Problem to work on — Print nothing but the lines below starting at the line that holds "volume [Å³/atom] |" and ending at the line that holds "GGA-PBEsol | - | 11.1 |", including both, each exactly as written.

Input data —
DFT results

We ran r2SCAN+rVV10 on AgYTeSe (Cmm2, No. 35) and found that its atomic volume is 26.6 A^3/atom.
We ran r2SCAN+rVV10 on C14H10N4 (P-1) and found that its atomic volume is 9.3 A^3/atom. Experimentally, C14H10N4 (P-1) has a volume of 9.92 Å³/atom (296 K, diffraction).
When Ga2Nb5Ge (I4/mcm, No. 140) is calculated with DFT-r2SCAN, the atomic volume is 16.8 A^3/atom.
We ran DFT-r2SCAN on CdZnO2 (Cm) and found that its atomic volume is 12.6 A^3/atom.
We ran DFT-r2SCAN on La2Cu3Zn (Fmmm) and found that its atomic volume is 21.2 A^3/atom.
When InMg3Ca4 (R-3m, No. 166) is calculated with DFT-r2SCAN, the atomic volume is 30.2 A^3/atom.
We ran DFT-r2SCAN on Mn2BaAsP (I4mm, No. 107) and found that its atomic volume is 22.3 A^3/atom.
When Ru3Ti2As2 (R3m, No. 160) is calculated with DFT-r2SCAN, the atomic volume is 15.0 A^3/atom.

Computed values

Eliashberg theory (on r2SCAN's linear response, with PBEsol's spin-orbit correction) predicts that Zr2Ta2C3 (C2/m) (spin-orbit: if heavy) has a superconducting Tc within the isotropic approximation to Eliashberg theory of 0.7 K, a superconducting transition temperature from anisotropic Eliashberg theory in r2SCAN, including any correction for spin-orbit coupling of 1.4 K, an electron-phonon coupling strength of 0.42, a r2SCAN logarithmically averaged phonon energy ħω_log, with the spin-orbit coupling correction if any of 30.1 meV, an electronic heat capacity coefficient calculated with r2SCAN, after any correction for spin-orbit interaction of 7.16 mJ/(mol K²) and a r2SCAN London penetration depth λL in the clean limit, including any SOC correction of 72 nm.

PBEsol gives TiVC2 (R-3m, rhombohedral) a ρph(300 K) along the most conductive axis of 20.61 micro-ohm cm, a resistivity anisotropy ρ_max/ρ_min of 1.12, a phonon contribution to the electrical resistivity at 77 K (Ziman formula) of 1.19 micro-ohm cm, a phonon-limited temperature coefficient of resistivity α (300 K) of 0.487 % per K, an electron mean free time in the Drude model at 300 K of 9.7 fs and an unscreened plasma energy ħω_p calculated with the PBEsol functional of 4.76 eV.

G₀W₀@r2SCAN (with r2SCAN's spin-orbit coupling added) gives calcium pyrotantalate (C2/m, monoclinic) a calculated direct bandgap Eg,dir (G0W0 with SOC) of 7.25 eV and a calculated G0W0+SOC direct–fundamental gap difference of 0.18 eV.

r2SCAN+rVV10 gives the (010) face of ZrBi (Cmcm, orthorhombic) an E_vac − EF of 4.39 eV.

r²SCAN predicts that monoclinic CuRh(SO₄)₂ (C2/m, No. 12) (remark: may be too low, without LO-TO splitting) has a highest phonon frequency of 1213 cm-1.
r2SCAN + spin-orbit coupling predicts that electrons in trigonal Ba₃Ga₂HfO₈ (P3̄m1, No. 164) has a highest power factor over relaxation time (300 K) of 2.7 ×10¹⁰ W/(m K² s), a highest power factor over relaxation time (600 K) of 7.2 ×10¹⁰ W/(m K² s) and a highest power factor over relaxation time (900 K) of 16 ×10¹⁰ W/(m K² s).
r²SCAN gives hexagonal La₃(TeO₆)(BO₃) (P6₃, No. 173) a mean phonon frequency (La) of 137 cm-1, a mean phonon frequency (B) of 902 cm-1, a mean phonon frequency (Te) of 257 cm-1 and a mean phonon frequency (O) of 431 cm-1.
r²SCAN gives tetragonal ordered CoPdAs₀.₅P₀.₅ (P4mm, No. 99) a resistivity at 300 K (a) of 27 μΩ cm and a resistivity at 300 K (c) of 28 μΩ cm.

Simulation summary

| Formula | Case | Functional | Remark | Result |
|---|---|---|---|---|
| gaseous MoBr2(CO)3 | name: dibromotricarbonylmolybdenum | ωB97X-D3(BJ) | a ground state's spin is unsure | Hirshfeld charge on Mo 0.41 e; minimum Hirshfeld charge on a single Br atom -0.20 e; most positive Hirshfeld charge on a single Br atom -0.17 e; lowest Hirshfeld charge on any carbonyl ligand -0.02 e; Hirshfeld charge of the most positive CO ligand -0.01 e |
| pyridine adsorbed on β-Si3N4(0001) with 6.0 F and 6.0 NH per nm² | non-dissociative adsorption, θ = 0.67 nm⁻² | RPA+rSE@PBEsol//r2SCAN+rVV10 | not checked against measurements | adsorption energy, negative when adsorption is favourable -0.45 eV |
| monoclinic HfO<sub>2</sub> | copper interstitial defect (Cu<sub>i</sub>), total magnetic moment 0 μB for q = +3 and 1 μB for q = +2 | HSE06 hybrid DFT | such energies were too low in their lab check | classical (Franck-Condon) emission energy for radiative electron capture at charge +3 4.02 eV |
| (CH3)2NNH2* → CH3N(CH2)NH2* + H* on Rh(111) | - | rev-vdW-DF2 | this method missed its lab check | E<sub>TS</sub> − E<sub>IS</sub>, with the adsorbed reactant as initial state 0.70 eV; transition-state energy relative to the gas-phase reactant -1.01 eV |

monoclinic PbPt8 (C2/m), no spin | r²SCAN | formation energy from the elements: 0.0 eV per atom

rVV10 predicts that tin ditelluride (SnTe2) (space group R-3m, rhombohedral) has a cell volume per atom of 33.1 Å^3/atom. GGA-PBEsol predicts that Zr3Te2Se (space group R32) has an E_form of -1.11 eV atom⁻¹.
HSE06 on r2SCAN geometries gives slip by 1/3[-12-10] on the (10-10) plane in GaN (gallium nitride) (P63mc, no. 186) (1.86 Å between the planes across the cut, 3% out-of-plane tensile strain, constant-stress enthalpy including the work term of the normal load) (remark: not checked against measurements) a unstable stacking fault energy (relaxed only along the normal) of 2386 mJ/m².
transition-state theory on rev-vdW-DF2//r2SCAN+rVV10 predicts that the reaction [C6H5N]H* + SiH3(NiPr2) → [C6H5N]SiH3* + HNiPr2 (SiH3(NiPr2) = (diisopropylamino)silane) at a full inhibitor layer of aniline (bound by aniline → C6H6N* + ½ H2; 2.6 per nm²) on clean (110) facet of Mo (1.54 nm² periodic slab, gas held at 10 Pa) (remark: not checked against measurements; an unconfirmed saddle; with estimated vibrations) has a log10 of the net rate per site in s⁻¹, ignoring competing reactions (150 °C) of -16.8, a log10 of the net rate per site in s⁻¹, ignoring competing reactions (250 °C) of -14.0 and a log10 of the net rate per site in s⁻¹, ignoring competing reactions (350 °C) of -11.9.
rev-vdW-DF2 predicts that the (102) surface of Rh2Si (Pnma) (outer planes as cut: Rh/Si/Si2/Si at depths of 0.0/0.2/0.4/0.6 Å, axes: 5.5 × 3.9 × 7.4 Å) (remark: not checked against measurements) has a surface energy (at mid-range chemical potentials) of 2.22 J/m2, a surface energy (Si-poor limit) of 2.44 J/m2 and a surface energy (Si-rich limit) of 2.00 J/m2.
RPBE on rescaled rev-vdW-DF2 geometries predicts that N substituting for one Si atom in the outermost atomic layer of Si-terminated NiSi2(111) (relaxed N position: off-site) (remark: the same calculation in rev-vdW-DF2 missed its lab check on pure metals) has a substitution energy (N taken from gaseous NH3 minus 3/2 H2, Si returned to solid Si) of 3.02 eV and a segregation energy (from the like site 4.6 Å deep, negative if this site is favored) of -0.27 eV.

Simulation summary

| crystal | symmetry | case | experiment | functional | remark | volume [Å³/atom] |
|---|---|---|---|---|---|---|
| V3PtB4 | Pmmm | - | - | GGA-PBEsol | - | 9.3 |
| MoWCo3 | Cc, #9 | - | - | EAM (force field) | - | 12.8 |
| PdO2F | C2221, #20 | -3% isotropic strain within the (010) plane | - | r2SCAN+SOC | - | 11.0 |
| K2HgSiTe4 | I-42m | +1.5% uniaxial strain along [001] | - | GGA-PBEsol | - | 32.3 |
| L12 FePd3 | - | -1.6% axial strain in the [110] direction | - | r²SCAN | - | 14.3 |
| Mo3CrAl2C2 | P3m1, #156 | - | - | GGA-PBEsol | - | 12.5 |
| MgMoMn2B4 | Pmmm, #47 | - | - | r²SCAN | - | 9.6 |
| V4ZnSnC2 | P-6m2, #187 | - | - | r²SCAN | - | 12.6 |
| FeTi2Si2 | P4/mbm, #127 | +0.5% isotropic strain within the (100) plane | - | GGA-PBEsol | - | 13.7 |
| Hf2Pt3Cu3 | Pmmm | at 3 GPa | - | GGA-PBEsol | - | 14.8 |
| ZrNbGa4 | P6/mmm, #191 | - | - | r²SCAN | - | 16.7 |
| ZrVSb | I4/mmm, #139 | - | - | PET-MAD-S 1.6 (machine-learned potential) | - | 19.5 |
| FrKLuAgCl6 | F-43m | - | - | PET-MAD-S 1.6 (machine-learned potential) | - | 29.4 |
| Zn2Hg2STe3 | P3m1 | - | - | Stillinger-Weber (force field) | - | 28.7 |
| TiCo4Al3 | I4/mmm, #139 | at 9 GPa | - | GGA-PBEsol | - | 11.1 |
| HgTe | P63/mmc, #194 | at 0.5 GPa | HgTe (F-43m) at ambient pressure: volume 33.70 Å³/atom (diffraction) | r²SCAN | doubtful: it relaxed to a cell whose proportions differ from the given one's by over 8% | 35.7 |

DFT results

5-layer stack of MoS2 in AbA CaC AcA BaB AbA stacking, registry given bottom first, anions in caps / optB86b-vdW (remark: not checked against measurements) / VBM relative to the vacuum level above: -5.460 eV / CB edge position vs. top vacuum level: -4.498 eV
6-layer WS2 with AbA BcB CaC AbA BcB CaC stacking, registry given bottom first, anions in caps / DFT (LDA) (remark: not checked against measurements) / VBM relative to the vacuum level above: -5.395 eV / CB edge position vs. top vacuum level: -4.585 eV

Computed values

Task: estimate the DFT-PBE result for niobium phosphide [Fm-3m].
Answer: mean atomic volume 16.3 Å3/atom

Task: estimate the PBE+D3(BJ) result for Bi2Sb2SeTe5 [Cm] (+4.5% uniaxial strain along [010], other dimensions held).
Answer: mean nearest-neighbour distance 3.008 Å, smallest first-neighbour distance of tellurium 2.963 Å and longest Te–X distance (X = first-shell neighbor) 3.279 Å

Q: What does DFT-PBE give for a sheet of W3MoS7Te (-2.4% biaxial strain in its plane) (remark: doubtful)?
A: The ionization potential is 5.07 eV.

Task: estimate the HSE06@PBE result for t-hafnia.
Answer: calculated bandgap energy 6.47 eV
Measurements on HfO2 (phase not stated) find a band gap of 5.8 eV.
Calculated properties

vdW-DF-cx run on LiTlS (space group R-3m) finished: volume per atom = 22.9 Å^3/atom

Within r2SCANh, SrMg8Cd3S12 (P1) is found to have a theoretical smallest valence-to-conduction band separation at the same k-point of 3.74 eV, a theoretical band gap including spin-orbit coupling of 3.73 eV, a crystal density of 2.88 g cm⁻³ and an energy above the convex hull of competing phases of 64 meV atom⁻¹.

Within r2SCAN, the (100) surface of Pb3Fe2Te2O12 (Cc) (remark: may be polar) is found to have a surface energy σ of 0.78 J/m^2.

Measurements on UO3 (Pm-3m) find a density of 6.7 g/cm³ (δ, cubic). Within r2SCAN, cubic UO3 (#221) is found to have a crystal density of 6.69 g cm⁻³, an energy above the convex hull of competing phases of 19 meV atom⁻¹ and a cohesive energy of 6.72 eV atom⁻¹.

Ni2TiSi (P63/mmc) was studied in r2SCAN, where its average volume per atom equals 12.3 A^3/atom.

orthorhombic Zr4CN (#74) was studied in r2SCAN, where its modulus of elasticity in shear equals 54 GPa and its modulus of elasticity in tension equals 143 GPa.

Within r2SCAN, orthorhombic LuPtP (#62) is found to have a total magnetic moment per atom of 0.00 μB per atom.

orthorhombic Cs2Cd3Te4 (#72) was studied in PBEsol, where its modulus of elasticity in shear equals 9 GPa and its modulus of elasticity in tension equals 23 GPa.

Within r2SCAN, hexagonal Ti2IrAl3(21-30) surface (#194) is found to have a surface energy σ of 1.82 J/m^2.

First-principles data

fct iron platinum, P = 20 GPa by DFT (PBE) -> a 2.655 angstrom, cell parameter along the c axis 3.665 angstrom, crystallographic density D$_{x}$ 16.13 g/cm3, average nearest-neighbor distance ⟨d$_{NN}$⟩ 2.623 angstrom, smallest first-neighbour distance of iron 2.623 angstrom, distance from iron to the furthest atom in its first coordination sphere 2.655 angstrom; vs lab value: FePt (P4/mmm) at ambient pressure: a = 2.722, c = 3.7 Å (diffraction); FePt (tetraferroplatinum, tetragonal, P4/mmm) at ambient pressure: density = 15.16 g/cm³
First-principles data

compound & symmetry & method & remark & θCW [K] \\
\hline
Ba₂SrCo₂O₆ & R3̄m, #166 & r2SCAN+U & - & -99 \\
CaFeIrP₂ & I4̄m2, #119 & r2SCAN & With all its spins parallel, the crystal lies 33 meV per spin above this order in r2SCAN, which is far less than in the model. So its spins don't follow the model, and none of these values can be relied on & -486 \\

Output for this task —
| crystal | symmetry | case | experiment | functional | remark | volume [Å³/atom] |
|---|---|---|---|---|---|---|
| V3PtB4 | Pmmm | - | - | GGA-PBEsol | - | 9.3 |
| MoWCo3 | Cc, #9 | - | - | EAM (force field) | - | 12.8 |
| PdO2F | C2221, #20 | -3% isotropic strain within the (010) plane | - | r2SCAN+SOC | - | 11.0 |
| K2HgSiTe4 | I-42m | +1.5% uniaxial strain along [001] | - | GGA-PBEsol | - | 32.3 |
| L12 FePd3 | - | -1.6% axial strain in the [110] direction | - | r²SCAN | - | 14.3 |
| Mo3CrAl2C2 | P3m1, #156 | - | - | GGA-PBEsol | - | 12.5 |
| MgMoMn2B4 | Pmmm, #47 | - | - | r²SCAN | - | 9.6 |
| V4ZnSnC2 | P-6m2, #187 | - | - | r²SCAN | - | 12.6 |
| FeTi2Si2 | P4/mbm, #127 | +0.5% isotropic strain within the (100) plane | - | GGA-PBEsol | - | 13.7 |
| Hf2Pt3Cu3 | Pmmm | at 3 GPa | - | GGA-PBEsol | - | 14.8 |
| ZrNbGa4 | P6/mmm, #191 | - | - | r²SCAN | - | 16.7 |
| ZrVSb | I4/mmm, #139 | - | - | PET-MAD-S 1.6 (machine-learned potential) | - | 19.5 |
| FrKLuAgCl6 | F-43m | - | - | PET-MAD-S 1.6 (machine-learned potential) | - | 29.4 |
| Zn2Hg2STe3 | P3m1 | - | - | Stillinger-Weber (force field) | - | 28.7 |
| TiCo4Al3 | I4/mmm, #139 | at 9 GPa | - | GGA-PBEsol | - | 11.1 |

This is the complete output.